Sapphire Wafer 6 Inch C-Plane – Product Introduction
Overview
A sapphire wafer 6 inch C-plane has become the mainstream size for semiconductor, optoelectronic, and optical industries. Sapphire, chemically known as Al₂O₃, offers outstanding hardness, superb thermal conductivity, and remarkable transparency from ultraviolet to infrared. The C-plane orientation (0001) provides an optimal lattice structure for epitaxial growth of GaN and other III-V compound semiconductors.
Compared with smaller diameters such as 2 inch and 4 inch, the 6 inch sapphire wafer delivers larger surface area, which means higher device output per wafer and reduced cost per chip. As a result, this wafer size dominates modern LED, RFIC, and power device markets. Because global manufacturers want both scalability and reliability, the sapphire wafer 6 inch C-plane stands as the most cost-effective solution for volume production.

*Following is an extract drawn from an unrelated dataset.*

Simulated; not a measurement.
{"formula": "Ba3ZrSn2O9", "space_group": "P-3m1", "property": "lattice thermal conductivity", "of": {"temperature_K": 300}, "method": {"name": "the phonons' Boltzmann equation with three-phonon, four-phonon and isotope scattering, and wave-like tunnelling between branches, on forces from r²SCAN", "program": "The DFT code, phono3py 4.13 and FourPhonon 1.3, with our own scripts for the force constants", "known_error": "In our test of r²SCAN near 300 K on 44 crystals that are bonded in three dimensions, it lay typically 13% above single crystals' measured values and 50% above polycrystals', and one in ten was off by a factor of 2."}, "notes": ["The crystal is taken as perfectly ordered, and any mixing of its elements on one kind of site, as in a solid solution, would usually lower the conductivity, and greatly if their masses differ widely.", "The conductivity is a mean over directions, for the perfect lattice as it is at 0 K, whether or not that survives to this temperature.", "The force constants were fitted to the forces in 84 randomly displaced supercells, with Born charges found by perturbation theory with r²SCAN.", "The strongest bonds set the cubic forces' share, which says little of a loosely held atom.", "The carriers' medians are weighted by the heat that each mode carries, and that of the free path needn't be the product of the other two. These medians follow whichever modes still carry the heat, so more scattering can raise them.", "Branches are counted from the lowest at each wavevector.", "The phonons' mesh has 567 wavevectors, and a listed mode's share of the heat is that of all its equivalent wavevectors together. The modes nearest Γ also stand for the longer waves that the mesh misses, so their shares, and those of the lowest frequencies, depend on the mesh.", "Tunnelling between branches is in the conductivity, and is left out of the shares of the heat and of the medians.", "An element's sites are numbered in the order in which the structure lists them.", "Wavevectors q are in the reciprocal axes of the conventional cell.", "The values leave out spin–orbit coupling.", "The remaining notes are on the crystal's structure and ground state.", "The gap in r²SCAN is typically 20 to 30% too narrow, by our tests."], "values": {"conductivity_W_per_m_K": 7.4, "conductivity_by_axis_W_per_m_K": {"a": 7.4, "b": 7.4, "c": 7.3}, "isotopically_pure_conductivity_W_per_m_K": 7.4, "conductivity_in_100_nm_grains_W_per_m_K": 5.2, "conductivity_by_axis_within_one_100_nm_grain_W_per_m_K": {"a": 5.2, "b": 5.2, "c": 5.1}, "frequency_below_which_heat_is_carried_in_100_nm_grains_cm-1": {"50%": 132, "90%": 290}, "percent_of_heat_by_the_lowest_three_branches_in_100_nm_grains": 40, "lattice_thermal_diffusivity_mm2_per_s": 3.1, "isochoric_heat_capacity_MJ_per_m3_K": 2.38, "heat_carriers": {"median_free_path_nm": 20, "median_speed_km_per_s": 3.1, "median_lifetime_ps": 7.9, "percent_of_heat_capacity_that_carries_half_the_heat": 1.2}, "frequency_below_which_heat_is_carried_cm-1": {"50%": 77, "90%": 255}, "percent_of_heat_by_frequency_cm-1": {"0 to 50": 31, "50 to 100": 28, "100 to 150": 14, "150 to 200": 12, "200 to 250": 5, "250 to 300": 4, "300 to 350": 4, "over 350": 2}, "percent_of_heat_by_branch": {"1": 17, "2": 17, "3": 23, "4": 1, "5": 1, "6": 1, "7 to 45": 40}, "modes_that_carry_the_most_heat": [{"branch": 3, "at": "q = (1/9, 0, 0)", "equivalent_wavevectors": 6, "frequency_cm-1": 47, "speed_km_per_s": 6.2, "lifetime_ps": 39, "percent_of_heat": 8.2}, {"branch": 3, "at": "q = (0, 0, 1/7)", "equivalent_wavevectors": 2, "frequency_cm-1": 43, "speed_km_per_s": 6.3, "lifetime_ps": 52, "percent_of_heat": 3.8}, {"branch": 2, "at": "q = (1/9, 0, 0)", "equivalent_wavevectors": 6, "frequency_cm-1": 27, "speed_km_per_s": 3.6, "lifetime_ps": 46, "percent_of_heat": 3.3}, {"branch": 1, "at": "q = (1/9, 0, 0)", "equivalent_wavevectors": 6, "frequency_cm-1": 27, "speed_km_per_s": 3.5, "lifetime_ps": 48, "percent_of_heat": 3.3}, {"branch": 3, "at": "q = (1/9, 0, 1/7)", "equivalent_wavevectors": 6, "frequency_cm-1": 62, "speed_km_per_s": 5.8, "lifetime_ps": 20, "percent_of_heat": 3.1}, {"branch": 3, "at": "q = (0, 1/9, 1/7)", "equivalent_wavevectors": 6, "frequency_cm-1": 62, "speed_km_per_s": 5.6, "lifetime_ps": 19, "percent_of_heat": 2.8}, {"branch": 2, "at": "q = (0, 1/9, 1/7)", "equivalent_wavevectors": 6, "frequency_cm-1": 36, "speed_km_per_s": 3.4, "lifetime_ps": 39, "percent_of_heat": 2.1}, {"branch": 1, "at": "q = (0, 1/9, 1/7)", "equivalent_wavevectors": 6, "frequency_cm-1": 36, "speed_km_per_s": 3.4, "lifetime_ps": 37, "percent_of_heat": 2.0}], "heat_capacity_weighted_anharmonic_linewidth_percent_of_frequency": 2.0, "cubic_forces_at_classical_thermal_displacements_percent_of_harmonic": 14, "four_phonon_percent_of_heat_carrying_phonons_scattering": 11, "tunnelling_percent_of_conductivity": 8}, "structure": {"cell": {"a": 5.875, "c": 7.197}, "sites": [["Ba", "1a", 0, 0, 0], ["Ba", "2d", "1/3", "2/3", 0.3302], ["Zr", "1b", 0, 0, 0.5], ["Sn", "2d", "1/3", "2/3", 0.8339], ["O", "3e", 0.5, 0, 0], ["O", "6i", 0.1677, 0.8323, 0.6683]], "relaxed_in": "r²SCAN", "starting_structure": "a calculated one from the Alexandria database"}, "ground_state": {"method": "r²SCAN", "program": "dft", "energy_above_hull_meV_per_atom": 0, "magnetic_order": "none"}, "notes_on_the_results": {"notes": ["The conductivity would be 13% higher without four-phonon scattering, and unchanged in the relaxation-time approximation.", "Our own correction for the longest sound waves, which phono3py's mesh samples poorly, gives 13% of the conductivity.", "The grains' walls are taken to scatter every phonon. The conductivity in grains includes 0.60 W/(m K) of tunnelling, which was calculated again with the walls' scattering added to the modes' widths. The values by axis within one grain include tunnelling.", "Tunnelling isn't calculated again for the mean values without four-phonon scattering and with one isotope of each element, but is held at 0.60 W/(m K).", "By the fitted force constants, the lowest optical mode at Γ is 100 cm⁻¹, moving the atoms mostly along c, with 94% of its kinetic energy on Ba (62% on Ba1 and 32% on Ba2); and the lowest mode of the waves that double the cell, at A, is 72 cm⁻¹, moving the atoms mostly perpendicular to c, with 75% of its kinetic energy on Ba (75% on Ba2) and 11% on Zr. A mode can be low because its atoms are heavy, so these shares needn't show which atom is held most loosely.", "A separate calculation of its harmonic spectrum, by frozen waves, found no imaginary mode at its own wavevectors."]}, "run_times": {"this_property": ["Drawing of randomly displaced supercells: 2 s on 4 vCPUs (AMD EPYC).", "r²SCAN single point, 66 runs: from 7 s (75 atoms, 4 k-points) to 17 s (75 atoms, 9 k-points) on 16 vCPUs (AMD EPYC), summing to 12 min.", "r²SCAN single point, 22 runs: from 14 s (45 atoms, 6 k-points) to 28 s (45 atoms, 2×2×2 k-mesh) on 4 vCPUs (AMD EPYC), summing to 7.4 min.", "r²SCAN DFPT permittivity and Born charges with their ground state (15 atoms, 4×4×4 k-mesh, further k-points of its own for the field's response): 15 s on 16 vCPUs (AMD EPYC).", "phono3py and FourPhonon, phonon Boltzmann transport with three-phonon scattering and randomly sampled four-phonon processes, after a fit of force constants to given forces (15 atoms, 567 three-phonon q-points): 4.4 min on 16 vCPUs (AMD EPYC).", "Together these used 4.9 vCPU-hours."]}}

Key Advantages of Sapphire Wafer 6 Inch C-Plane
Large Area Efficiency: Higher yield per wafer compared with 4 inch, leading to lower cost per chip.
High Hardness: Mohs hardness 9 ensures durability during processing.
Excellent Optical Properties: Wide transmission from 200 nm (UV) to 5000 nm (IR).
Thermal Conductivity: Handles high thermal load during epitaxy and device operation.
Superior Chemical Stability: Withstands aggressive cleaning and etching environments.
C-plane Orientation: Enables high-quality GaN epitaxy with minimal defect density.
Consistent Flatness: Low TTV, BOW, and WARP ensure process stability.
Because of these properties, the sapphire wafer 6 inch supports mass production and advanced research simultaneously.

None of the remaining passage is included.